% Give your judgement on if your experimental results support the claims of the paper. Discuss the strengths and weaknesses of your approach - perhaps you didn't have time to run all the experiments, or perhaps you did additional experiments that further strengthened the claims in the paper.

Overall, our reproducibility study shows that the main claims of  \textit{Label-Free Explainability for Unsupervised Models} \cite{crabbe2022label} hold. Even though we found minor bugs in the authors' code, by fixing those, the main trends and claims still hold on the named datasets. However, the claim that states unsupervised models trained by different tasks loss rely on different training examples is specific for MNIST and does not hold for other datasets.

% \vspace{1em}

% Interestingly, while we could not reproduce the SimCLR results on CIFAR10 exactly, we discovered that the original plot can be reproduced when using the same ResNet18\cite{he2016residual} architecture with random weights. We hypothesize the authors accidentally missed the loading of pretrained weights, because the relevant part of the code fails silently. % Nevertheless, it does not affect their claim. Actually, it extends the claim by stating example importance can be also used on randomly initialized networks.

\vspace{1em}

With extending the authors' example importance figures with cosine difference based KNN, we introduced another baseline which helps to better interpret the performance of SimplEx\cite{Crabbe2021Simplex}, a method the authors used for example importance. In this context, we found SimplEx achieves almost similar performance as cosine similarities.

\vspace{1em}

We further found that VAE focuses more on visual artefacts and classifiers more on semantics of an image, which explains the low correlation between the most important examples we conducted in Table \ref{tab:pretext_examples_pearson}. This was also expected, because VAE networks need to reconstruct the exact presence of an object with its size and orientation. Classifiers on the other are trained to be invariant on how an object is present.

\vspace{1em}

Furthermore, while the authors found $\beta$-VAE networks do not focus on different features by increasing $\beta$, we gave a visual explanation of how these networks differ in their latent space. We did not find however a clear explanation of how the authors' statistical and our visual findings are related.

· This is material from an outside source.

Calculated properties

r2SCAN with spin-orbit coupling predicts that PbHfO3 [Ima2] has a valence-band-edge spin splitting calculated with r²SCAN of 11 meV, a r2SCAN Rashba coefficient αR at the valence band maximum of 0.35 eV Å, a fraction of the valence-band-edge spin texture along a single axis (r2SCAN) of 90 %, an overall weight of one spin axis in the VB-edge spin texture with the r2SCAN meta-GGA of 90 % and a CBM spin splitting (r2SCAN) of 0.000 meV.
r²SCAN gives Sr7Mg [P4/mmm] a V/N of 52 Å³ per atom.
a calculation of effective masses (r2SCAN on HSE06's structure, without spin-orbit coupling) gives ZrCuNaSe3 [Pnma] a direction-averaged hole mass of 0.92 m₀, a conduction-band density of states effective mass of 2.56 m₀, a minimum directional electron effective mass of 0.37 m₀, an electron effective mass in the heaviest direction of 9.58 m₀, a vertical energy gap from the conduction band edge to the next band up of 0.17 eV and a m*_DOS,h of 2.26 m₀.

% The authors utilized a K-Nearest-Neighbor method to select the closest training examples to a chosen test data point. While the implementation was originally coded with Euclidean distance between the data points, we extended this baseline using cosine distance. We believe this is a more trustworthy baseline of similarities, as points close to the origin might have small Euclidean distance but might follow different directions.